A map task scheduling algorithm was presented to improve the overall performance of MapReduce calculations [
17]. Their approach results in a more balanced distribution of the intermediate data. An approach to automating the construction of a job schedule was proposed that minimizes the completion time of such a set of MapReduce jobs [
18]. Dynamic MR [
19], which allows map and reduce slots to be allocated to each other, was proposed to facilitate the execution of the job. Yi proposed LsPS [
20], a scheduler based on job size for higher efficiency of task assignments by abolishing the same response time. The execution efficiency of Memory-Intensive MapReduce applications was introduced in [
21]. A resource-aware scheduler was proposed, in which a job is divided into phases. In each phase, a resource requirement is set constant, so phase-level scheduling can be achieved [
22]. Saving resources of the cluster were conducted in [
23], where a scheduler consisting of two algorithms called EMRSA-I and EMRSA-II was proposed. The disadvantages of current scheduler solutions for offline applications were analyzed in [
24], and two algorithms were therefore presented, by which span and total finishing time can be decreased.
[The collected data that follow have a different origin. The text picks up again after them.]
Crystal & Space group & Theory & Result & expt. \\
\hline
ScIrAl & Pnma, No. 62 & DFT-r2SCAN & mean Bader charge (Sc) 1.62 e; mean Bader charge (Ir) -3.39 e; mean Bader charge (Al) 1.77 e & - \\
LaMg$_2$Cu$_2$Ge$_2$ & R$\bar{3}$m, No. 166 & DFT-r2SCAN & volume 18.9 Å³ per atom & - \\
LaCu$_5$ & F$\bar{4}$3m, No. 216 & DFT-r2SCAN & calculated band gap 0.00 eV & LaCu5 (Haucke compound, P6/mmm): band gap 0 eV (a metal, no gap) \\
tetragonal Tl-2201 & - & r2SCAN+U & field gradient Vzz (Tl) -73.9 ×10²¹ V/m²; field gradient's asymmetry (Tl) 0.00; field gradient Vzz (Ba) -1.32 ×10²¹ V/m²; field gradient's asymmetry (Ba) 0.00; quadrupole coupling size (Ba) 7.55 MHz; highest NQR line (Ba) 3.77 MHz & - \\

Computed values

Formula	Symmetry	Case	Functional	Result
cubic Ba2TiRuO6	Fm-3m	-	GGA-PBEsol	lowest optical phonon at the zone centre (negative if imaginary) 137.4 cm⁻¹
monoclinic PbCdSnTe3	Cm	uniaxial strain ∥ [100]: +3%	GGA-PBE	energy relative to the unstrained cell 2.280 meV/atom; uniaxial stress, positive in tension 0.723 GPa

solid Ga(CH6N2)(Me)3 (CH6N2 has SMILES CNN) (molecular crystal, space group P21/c, 4 formula units per primitive cell) was studied in rev-vdW-DF2, where its average Ga–C bond length equals 2.001 Å, its average Ga–N bond length equals 2.149 Å, its closest approach of nitrogen and hydrogen atoms in different molecules equals 1.92 Å, its shortest intermolecular N···N distance equals 2.97 Å, its shortest intermolecular H···H distance equals 2.08 Å and its closest approach of gallium and carbon atoms in different molecules equals 4.17 Å.
Ga–N bond cleavage in Ga(OH)2(H2O)-NHGa(OH)2(H2O) (GaN cluster model) by HF2⁻ and NH4⁺ in aqueous solution (3 further explicit waters, etchant at 1 mol/L, its parts already together, a path on which the metal first binds the new group) was studied in LC-ωPBE-D3(BJ)/SMD//B3LYP-D4 (remark: this method missed its lab check; includes the metal's uptake of water; the metal may hold too few waters; forms with a further bridge, which can be much lower, were left out), where its ΔG(separated reactants → product complex) at 25 °C equals -38.9 kJ mol⁻¹.
Within transition-state theory with Eckart tunneling on r²SCAN-D4//ωB97X-D3(BJ), the gas-phase reaction HfCpCl3 + Si(NH2)4 → Hf(NHSi(NH2)3)Cl3 + CpH (second reactant: a molecular model of an amino group; surface modeled: silicon nitride) (remark: not checked against measurements; the pair has a much lower bound form, so the molecule may stay on the site instead; another of the model's groups binds in the highest saddle, which may lie too low) is found to have a log₁₀[k∞(100 °C)/(cm³ molec⁻¹ s⁻¹)] of -21.6, a log₁₀[k∞(200 °C)/(cm³ molec⁻¹ s⁻¹)] of -20.5, a log₁₀[k∞(300 °C)/(cm³ molec⁻¹ s⁻¹)] of -19.8 and a log₁₀[k∞(400 °C)/(cm³ molec⁻¹ s⁻¹)] of -19.2.
Within PBEsol, a Ta atom occupying a Ga lattice site in zinc-blende gallium phosphide (space group F-43m) (neutral, 2 unpaired electrons) (remark: from a small supercell, whose images affect the defect strongly) is found to have an isotropic on-site force constant of Ta of 17.7 eV/Å².
Within r²SCAN+rVV10, the reaction [C6H13S]* + HfCl4 → Cl* + [C6H13S]HfCl3 at a full inhibitor layer of hexanethiol (bound by HexSH → C6H13S* + ½ H2; 6.1 per nm²) on bare W(110) (1.48 nm² cell) (remark: not checked against measurements) is found to have an overall energy change of reaction from isolated reactants to isolated products of 2.51 eV.
Within LAK on r²SCAN geometries, an O atom (neighbours Zn at 1.87 Å (which has 4 O), Zn at 1.88 Å (4 O), Zn at 1.93 Å (4 O); 2.84 Å from the defect) at an O vacancy holding one H (charge -1; as H on metal; the missing O was bonded to 4 Zn; nearest metals Zn at 1.6 Å, Zn at 1.8 Å, Zn at 1.9 Å, Zn at 2.1 Å and Zn at 2.9 Å) in amorphous Ga-Zn oxide (Ga:Zn = 1:2) (remark: such values missed their lab check; a learned potential made the glass; it may ionize in a larger cell; metals trap two of the electrons, and in HSE06 such forms are almost never as stable as charge +1) is found to have a C_Q(¹⁷O) of 4.08 MHz and an EFG asymmetry parameter η of 0.62.
Within PBE0-D3(BJ), the gas-phase reaction Sn(OH)3 → Sn(OH)2 + OH (remark: not checked against measurements) is found to have a ΔH_diss(298 K) of the bond of 176.3 kJ mol⁻¹ and a reaction entropy at 298 K and 1 bar of 120 J/(mol K).
Within r²SCAN+rVV10, Lu- and Ta-codoped o-ZrO2 (Pca2₁), Lu at 6.25% and Ta at 6.25% of the cation sublattice (stress-free, one quasi-random Zr28Lu2Ta2O64 cell, single domain, axis 1 the long one and 3 along the polarization as counted from fluorite) (remark: not checked against measurements) is found to have a C44 of 87 GPa, a C55 of 89 GPa and a C66 of 125 GPa.
Within PBE0-D3(BJ)//ωB97X-D3(BJ), the addition channel of the gas-phase RuOF4 + NH3 reaction leading to Ru(NH2)(OH)F4 (remark: not checked against measurements; spin-contaminated) is found to have an activation enthalpy ΔH‡ at 298 K for the triplet pathway from isolated reactants of 75.7 kJ mol⁻¹.
The reaction O-H* + Ru(C6H6)(chd) → O-Ru(chd)(C6H6·H)* (Ru(C6H6)(chd) = (benzene)(1,3-cyclohexadiene)ruthenium) on methylated amorphous SiO2 (a model of SiOCH), with 2.8 Si-CH3 and 1.4 OH per nm² (1.45 nm² cell) was studied in r²SCAN+rVV10 (remark: one patch of a glass that a learned potential made; the slab may have a lower form), where its q_Bader of the reacting O atom at the transition state equals -1.45 e, its q_Bader of the reacting H atom at the transition state equals 0.42 e, its q_Bader of the reacting Ru atom at the transition state equals 0.79 e and its q_Bader of the reacting C atom at the transition state equals -0.14 e.
Within r²SCAN on r²SCAN+rVV10 geometries, a Zr atom (in C11H24N3Zr; bonded to 3 N and 5 C, and to O of the surface) of reacted ZrCp(NMe2)3 (turned into C11H24N3Zr (with H from the slab, on O)) on silicon (100) surface (2×1) whose dimers each carry one hydrogen atom and one OH group, with all the groups on the same side of the row (coverage 0.85 per nm²) (remark: other products may be lower; less sure, as electrons probably drifted into a level that the hole pulls down) is found to have a Bader atomic charge q(Zr) in the core-hole final state, hole charge counted of 2.26 e and a core-hole-induced increase in the adsorbate's Bader electron count (overestimates CT) of 0.28.
Within r²SCAN on r²SCAN+rVV10 geometries, a free-standing (112)-oriented anatase TiO2 film (I41/amd, 4 cation layers thick) (bare) (remark: not checked against measurements; these methods wrongly put other TiO2 phases below rutile) is found to have a total energy referenced to the bulk rutile structure (space group P42/mnm) of 402.2 meV per cation and a ΔE_bulk of the parent crystal vs. rutile (P42/mnm) of -42.5 meV per cation.
Within PBEsol ΔSCF on r²SCAN+rVV10 geometries, an N atom (in C2H6N; bonded to 2 C, and to 2 Mo of the surface) of the adsorbed product of the step SiMe3(NMe2) → SiMe3* + NMe2* on Mo(110) with one threefold-site O atom per two top-layer Mo atoms (2×1 periodicity) (coverage 0.89 per nm²) (remark: not checked against measurements; the product may have lower forms) is found to have a N 1s core-level shift vs. N bound to 2 C and Si in gas-phase DMATMS after adding the work function of the adsorbate-free surface of -0.29 eV.
the reaction between H3PO4 and Ge(OH)2(GeH3)2 in aqueous solution giving P(O)(OH)2(OGe(OH)2(GeH3)) and GeH4 (undissociated molecules at 1 mol/L in pure water, no explicit solvent) was studied in ωB97M-V/C-PCM//B3LYP-D4 (remark: checked against only a few measurements), where its G(products) − G(reactants) at 25 °C equals -33.0 kJ mol⁻¹.
gaseous NiHF (name: fluorohydridonickel) was studied in ωB97M-V//ωB97X-D3(BJ), where its multiplicity of the most stable spin state equals 3.
ZnLiGe (space group P-6m2) (r2SCAN structure) was studied in PBEsol + Boltzmann transport with a constant mean free path (remark: the same calculation in r2SCAN missed its lab check; so anisotropic that a polycrystal's value can lie far from the mean), where its single-band carrier concentration at 295 K from the absolute value of the mean RH equals 0.743 ×10²² cm⁻³ and its μH/λ at 295 K (mean free path λ in nm) equals 3.37 cm2/V·s.
Within ωB97M-V without VV10//ωB97X-D3(BJ), gaseous BEt3 (name: triethylborane) (remark: not checked against measurements) is found to have an orientationally averaged static electronic polarizability of 13.4 Å^3.
interstitial O in amorphous In-Zn oxide (In:Zn = 2:1) (at a site where it rests at charge 0 as a peroxide ion, with O bonded to In at 2.11 Å, In at 2.23 Å, and O bonded to Zn at 1.97 Å, In at 2.20 Å) was studied in HSE06 (remark: a learned potential made the glass; not checked against measurements, and a related check on crystals missed; one site in one model), where its ε(0/-2) − Ev equals 1.62 eV.
A C atom occupying an O lattice site in β-gallium oxide (space group C2/m) (on the O site with 3 Ga neighbours at a mean 1.91 Å, net spin 1 μB at charge +3 and 0 μB at charge +2, in a metastable form at charge +3) was studied in HSE06 (remark: it has rearranged away from the named sites; one charge is never the lowest (negative U); from an extrapolated curve; such barriers missed their lab check, and real ones can be far lower), where its classical activation energy for electron capture at charge +3, from the CC diagram equals 0.21 eV.
Within HSE06 (relaxed in HSE06), the N dopant at the O site of amorphous In-Zn-O with cation ratio In:Zn = 1:5 (at an O site originally bonded to Zn at 2.02 Å, Zn at 2.04 Å, Zn at 2.05 Å, In at 2.30 Å) (remark: a learned potential made the glass; not checked against measurements, and a related check on crystals missed; one site in one model) is found to have an Ec − ε(+1/0) of 0.30 eV, an Ec − ε(0/-1) of 0.80 eV, an ε(+1/-1) − Ev of 1.46 eV, an ε(+1/0) − Ev of 1.71 eV and an ε(0/-1) − Ev of 1.21 eV.
Within PBEsol, Al substituting for Hf in an orthorhombic Hf0.5Zr0.5O2 capacitor with TiN(111) electrodes and 5.6 additional O atoms per nm² (3.1 Å from the electrode's outer plane at interface 1, in the orthorhombic Hf0.5Zr0.5O2, at a site bonded to 7 O, 6.3×10¹³ per cm²) (remark: one site in one model) is found to have a defect-induced gain in Bader electrons of the electrode of -0.35 and a charge state of the Al atom by Bader charge partitioning of 2.52 e.
Rh thermal ALD on Rh(211) with Rh(CH2CHCH2)3 as the precursor and NH3 as the co-reactant (doses: 10 Pa for 2 s then 100 Pa for 10 s, with 5 s purges) was studied in a mean-field microkinetic model on r²SCAN+rVV10//rev-vdW-DF2 (worse than guessing on published processes) (remark: this model missed its lab check; every site acts as a step edge in the model; the precursor already loosens a ligand as it lands; the model has no sink for the precursor's carbon, so any that stays limits growth; the slab's lower magnetic state isn't used; self-limited growth), where its net number of Rh atoms deposited per unit area per cycle at 400 °C equals 1.5 atoms/nm².
Within r²SCAN+rVV10, Li-Hf co-doped wurtzite GaN with 4.17% Li and 8.33% Hf on the cation sites (stress-free, one quasi-random Ga42Hf4Li2N48 cell, single domain) (remark: not checked against measurements) is found to have a piezoelectric tensor element e33 of 1.02 C m⁻², a piezoelectric tensor element e31 of -0.46 C m⁻², a piezoelectric tensor element e15 of -0.29 C m⁻² and an e31,f of -0.78 C m⁻².
Within ωB97X-D3(BJ), the gas-phase reaction MoOF4 + SiH(NH2)3 → MoH(O)F3 + SiF(NH2)3 (second reactant: a molecular model of a hydride on nitride; surface modeled: silicon nitride) is found to have an entropy of reaction at 298 K and 1 bar of 14.8 J/(mol K) and a zero-point vibrational energy contribution to the heat of reaction of -0.2 kJ mol⁻¹.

DFT results

Q: What does r2SCAN give for Ca4Ti4O11 (P1)?
A: The density is 3.89 g/cm³, the energy above competing phases is 56 meV/atom, the cohesive energy is 6.37 eV/atom and the states at Fermi level is 0.22 per eV per atom.

Q: What does r2SCAN give for WNiYNaO6 (P2_1)?
A: The density is 6.64 g/cm³, the energy above competing phases is 9 meV/atom and the cohesive energy is 6.02 eV/atom.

Q: What does r2SCAN+rVV10 give for the Cs3AsTe3 (221) surface (P2_13) (remark: perhaps lowered by a distortion)?
A: The surface formation energy is 0.25 J/m^2.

Recently, speculative execution strategies (SE) have been proposed [
25,
26,
27,
28,
29,
30,
31,
32,
33,
34,
35,
36,
37]. Due to the unreasonable scheduling algorithms, SE strategy is used for solving the struggles and usually seen as a fault-tolerant mechanism. Proposed in Google, the speculative execution was implemented in Apache Hadoop and Microsoft Dryad. However, the current native SE strategy in Hadoop suffered from low accuracy [
25]. Facebook disabled their SE strategy to avoid extra resource waste [
26]. An optimized strategy, called LATE, was presented in [
25], and weights of three stages (shuffle, sort, and reduce) in reduce task are set 1/3. MCP was proposed in [
26], where data volume was considered when calculating the remaining time of run-time tasks. Maximizing Cost Performance was used as another limit for launching a backup task other than the difference between remaining time and backup time. EURL [
27] was proposed where system load was seen as a key factor during calculating the remaining time of a task. An extended MCP was proposed while a load curve was added [
28]. A smart strategy was proposed based on hardware performance and data volume of each phase [
29]. In [
30], the differences of work nodes were investigated to estimate backup tasks precisely. Optimal Time Algorithm (OTA) is another method that aims at improving the effectiveness of the strategy. However, the difference between the nodes’ processors are not well considered [
31]. A new Speculative Execution algorithm based on C4.5 Decision Tree (SECDT) was proposed to predict execution time more accurately. In SECDT, completion time of straggling tasks is speculated based on the C5.4 decision tree [
32]. Wang et al. proposed a strategy called Partial Speculative Execution (PSE) strategy. By leveraging the checkpoint of original tasks, the efficiency of the MR is therefore improved [
33]. Adaptive Task Allocation Scheduler (ATAS) was presented to improve the original strategy. The ATAS reduces the response time and backs up tasks more quickly. Therefore, the success ratio of backup tasks is enhanced [
34].
SE strategies based on the Microsoft’s distributed system have also been proposed. Using real-time progress reports, outliers of all tasks can be detected in an early stage of their lifetime [
35]. Consequent actions setting free resources were then conducted to accelerate the overall job execution. To maximize job execution performance, Smart Clone Algorithm (SCA) was proposed in [
36], which obtains workload thresholds used for speculative execution. The enhanced speculative execution (ESE) [
37] algorithm was proposed for heavy clusters, as an extension of Microsoft Mantri programs.
Though many strategies have been proposed as above, detailed data of each task have drawn no interests with no detailed analysis report being made. Current existing SE strategies still have low accuracy while estimating the finishing time of running tasks.